Valentine, a young gentleman of Verona about to depart on a voyage to Milan, is unable to persuade his intimate friend, Proteus, to leave his beloved Julia and accompany him on his journey. Proteus’s father, Antonio, ignorant of his son’s love affair, insists that Proteus further his education in the world beyond Verona and sends him off to follow Valentine. Before departing, Proteus exchanges rings and vows of love with Julia.
Valentine arrives in Milan and falls in love with Sylvia, daughter of the duke of Milan. Sylvia returns Valentine’s love, but her father doesn’t approve. Proteus, soon arrives at court, meets Sylvia, and, instantly forgetting Julia, also falls madly in love. To escape from Sir Thurio, her father’s choice for her, Sylvia plans to elope with Valentine. Unaware that Proteus also loves Sylvia, Valentine and Sylvia tell him their plans. He immediately decides to inform the duke of the plot, hoping thereby to have Valentine banished and thus to have a better chance at winning Sylvia for himself.
Meanwhile, Julia, unaware of unfolding events in Milan, arranges to travel there in disguise, hoping to be reunited with Proteus.
After Proteus tells the duke how the lovers are going to make use of a rope ladder to escape that very night, the duke catches Valentine and banishes him from Milan. He then asks Proteus to aid Thurio in obtaining favor with Sylvia; Proteus accepts this opportunity to press his own suit.
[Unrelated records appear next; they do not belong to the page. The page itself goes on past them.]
Si 22.553 0.36 9.203
Si 32.562 0.361 9.209
C 6.07 2.126 9.232
C 11.673 2.116 9.232
C 17.072 2.204 9.234
C 22.355 2.246 9.235
C 32.709 2.255 9.233
Si 13.454 2.781 9.239
Si 18.825 2.843 9.232
Si 34.485 2.871 9.234
Si 29.276 2.999 9.249
C 7.957 4.638 9.194
C 13.381 4.684 9.234
C 18.742 4.73 9.235
C 29.3 4.851 9.238
Si 9.762 5.277 9.224
Si 15.159 5.335 9.236
Si 20.501 5.374 9.237
Si 31.07 5.437 9.238
C 9.759 7.209 9.233
C 15.124 7.24 9.237
C 20.464 7.262 9.237
C 25.77 7.311 9.246
Si 7.979 7.859 9.233
Si 13.334 7.861 9.238
Si 18.684 7.878 9.237
Si 23.994 7.904 9.241
Si 29.31 7.92 9.237
C 13.333 9.769 9.24
C 18.673 9.765 9.238
C 23.984 9.769 9.234
Si 11.554 10.42 9.239
Si 16.9 10.4 9.239
Si 22.213 10.393 9.237
C 11.569 12.345 9.242
C 16.919 12.298 9.241
C 22.219 12.272 9.236
Si 18.7 12.919 9.24
Si 23.995 12.875 9.23
Si 13.367 12.952 9.241
C 18.752 14.807 9.243
C 13.411 14.852 9.242
Si 20.539 15.428 9.242
Si 15.222 15.467 9.244
C 15.326 17.366 9.246
C 3.965 -0.351 9.271
C 13.737 -0.365 9.265
Si 5.767 0.229 9.302
Si 11.874 0.2 9.297
Si 0.5 0.32 9.254
C 27.526 2.377 9.304
Si 2.487 2.828 9.256
Si 24.07 2.93 9.256
C 24.031 4.801 9.256
Si 25.783 5.445 9.262
Si 18.909 17.979 9.253
Si 27.875 0.564 9.599
Si 8.362 0.188 10.365
Si 29.969 0.54 10.629
C 9.766 -7.947 10.739
Si 11.528 -7.321 10.741
C 11.512 -5.464 10.73
Si 8.012 -4.878 10.71
C 8.026 -3.05 10.66
Si 11.443 -2.37 10.743
C 21.694 -0.293 10.733
C 8.807 2.064 10.679
C 20.229 -17.979 10.766
C 22.119 -15.465 10.764
C 16.804 -15.435 10.764
Si 23.922 -14.854 10.759
Si 18.584 -14.81 10.765
C 13.323 -12.89 10.763
C 18.623 -12.913 10.764
C 23.954 -12.941 10.758
Si 16.857 -12.281 10.763
Si 22.179 -12.297 10.761
C 11.55 -10.412 10.758
C 16.86 -10.398 10.762
C 22.191 -10.395 10.762
C 27.539 -10.41 10.759
Si 9.773 -9.807 10.754
Si 15.084 -9.774 10.759
Si 20.409 -9.761 10.762
Si 25.761 -9.755 10.761
C 15.062 -7.892 10.757
C 20.393 -7.86 10.762
C 25.761 -7.83 10.765
Si 16.822 -7.255 10.76
Si 22.169 -7.223 10.763
Si 27.544 -7.179 10.77
C 6.248 -5.479 10.752
C 16.772 -5.371 10.761
C 22.126 -5.326 10.763
C 27.534 -5.244 10.782
Si 13.254 -4.802 10.751
Si 18.524 -4.726 10.763
Si 23.903 -4.669 10.762
Si 29.338 -4.604 10.766
C 2.886 -2.868 10.778
C 13.21 -2.937 10.754
C 18.412 -2.834 10.765
C 23.81 -2.766 10.754
C 29.336 -2.63 10.762
Si 6.38 -2.314 10.765
Si 16.609 -2.217 10.768
Si 21.949 -2.173 10.756
Si 33.127 -2.174 10.766
Si 27.379 -2.064 10.829
C 6.615 -0.42 10.836
C 1.354 -0.318 10.8
C 16.405 -0.331 10.775
C 33.358 -0.282 10.764
Si 3.178 0.294 10.827
Si 14.589 0.284 10.789
Si 19.891 0.327 10.754
Si 35.157 0.337 10.775
Si 25.118 0.387 10.754
C 3.367 2.186 10.797
C 14.398 2.181 10.774
C 19.721 2.22 10.769
C 24.958 2.285 10.787
C 30.14 2.39 10.778
Si 10.686 2.673 10.751
Si 5.208 2.772 10.792
Si 16.16 2.823 10.773
Si 21.462 2.865 10.771
Si 31.891 2.937 10.774
Si 26.668 2.973 10.831
C 10.658 4.618 10.765
C 5.259 4.681 10.781
C 16.074 4.714 10.773
C 21.394 4.751 10.775
C 26.663 4.833 10.804
C 31.94 4.808 10.775
Si 7.073 5.276 10.76
Si 12.454 5.294 10.771
Si 17.841 5.356 10.774
Si 23.141 5.417 10.782
Si 28.426 5.448 10.787
C 7.084 7.213 10.77
C 12.437 7.217 10.774
C 17.801 7.252 10.776
C 23.115 7.29 10.779
C 28.426 7.315 10.778
Si 10.654 7.854 10.772
Si 16.015 7.871 10.775
Si 21.34 7.89 10.776
Si 26.652 7.915 10.782
C 10.658 9.774 10.777
C 16.008 9.766 10.777
C 21.327 9.766 10.775
C 26.644 9.773 10.771
Si 14.231 10.406 10.777
Si 19.558 10.397 10.777
Si 24.869 10.385 10.772
C 14.251 12.313 10.78
C 19.57 12.286 10.778
C 24.867 12.251 10.767
Si 16.041 12.931 10.78
Si 21.347 12.898 10.776
C 16.094 14.825 10.782
C 21.387 14.777 10.777
Si 17.892 15.451 10.783
C 18 17.349 10.79
Si 16.251 17.994 10.787
C 11.112 -0.547 10.859
C 26.893 -0.233 10.954
C 9.607 -0.819 11.112
Si 9.019 -2.327 12.042
C 30.64 -0.216 12.236
C 24.233 -0.261 12.258
Si 11.931 0.23 12.317
Si 0.498 0.321 12.325
Si 17.237 0.31 12.317
Si 22.489 0.35 12.283
Si 32.495 0.371 12.282
C 6.102 2.122 12.35
C 11.681 2.131 12.297
C 17.07 2.204 12.313
C 22.346 2.246 12.305
C 32.697 2.256 12.312
Si 7.964 2.661 12.269
Si 2.486 2.831 12.327
Si 13.462 2.79 12.305
Si 18.824 2.84 12.311
Si 24.065 2.934 12.309
Si 29.268 2.947 12.332
Si 34.48 2.868 12.316
C 7.971 4.614 12.304
C 13.384 4.69 12.31
C 18.742 4.729 12.313
C 24.028 4.802 12.314
C 29.293 4.819 12.325
Si 9.763 5.278 12.301
Si 15.161 5.338 12.311
Si 20.501 5.373 12.315
Si 25.783 5.443 12.336
Si 31.063 5.425 12.316
C 9.759 7.21 12.31
C 15.126 7.241 12.313
C 20.464 7.262 12.316
C 25.77 7.309 12.323
Si 7.98 7.861 12.307
Si 13.336 7.861 12.311
Si 18.684 7.878 12.315
Si 23.994 7.904 12.318
Si 29.31 7.921 12.315
C 13.335 9.768 12.314
C 18.673 9.765 12.316
C 23.984 9.768 12.313
Si 11.556 10.415 12.316
Si 16.899 10.4 12.316
Si 22.21 10.388 12.314
C 11.574 12.333 12.32
C 16.918 12.298 12.318
C 22.213 12.264 12.314
Si 13.369 12.949 12.321
Si 18.701 12.919 12.318
Si 23.988 12.86 12.307
C 13.417 14.848 12.324
C 18.752 14.808 12.321
Si 20.54 15.429 12.319
Si 15.225 15.466 12.323
C 15.332 17.364 12.327
Si 18.912 17.979 12.332
C 27.514 2.354 12.383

On his way from Milan, the banished Valentine is captured in a forest on the borders of Mantua by outlaws, who make him their chief.
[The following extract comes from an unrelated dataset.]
O -6.719 -6.807 1.333
O -0.359 -4.399 1.318
Ta -4.979 -10.961 1.447
Ta 1.45 -8.516 1.478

Back in Milan, Sylvia scorns Proteus’s attentions. Dressed as a page, Julia arrives in time to overhear Proteus proclaiming to Sylvia that his former love is dead. She exclaims to herself that while she may be dead, she is not yet buried and vows to win Proteus back by becoming, unknown to Proteus, his disguised page. Proteus sends his new “page,” to Sylvia with a betrothal ring and a letter asking for Sylvia’s picture in exchange. Sylvia, still in love with Valentine, scorns the offerings, and learning that the “page” knows Julia, demands a detailed description of her.
With the aid of the faithful Sir Eglamour, Sylvia escapes from Milan in search of Valentine. In the forest she is captured by outlaws and then rescued by Proteus, who takes advantage of the situation to press his unwelcome attentions on her again. Valentine, who is thinking over his present situation and dreaming of his lady love, hears her voice, and, rescuing her from Proteus, reviles his former friend for his conduct. Proteus, suddenly realizing his contemptible actions, repents and is forgiven. The “page” reveals her identity to Proteus, who, repenting his inconstancy, returns to his first love.
The duke and Thurio, now in the forest in search of Sylvia, are captured and brought to Valentine by the outlaws. In the spirit of reconciliation, Valentine uses his authority as leader of the outlaws to free the duke, who then in turn sanctions Valentine’s suit for Sylvia, for whom Thurio relinquishes his claim. The outlaws are pardoned, and they all return to Milan.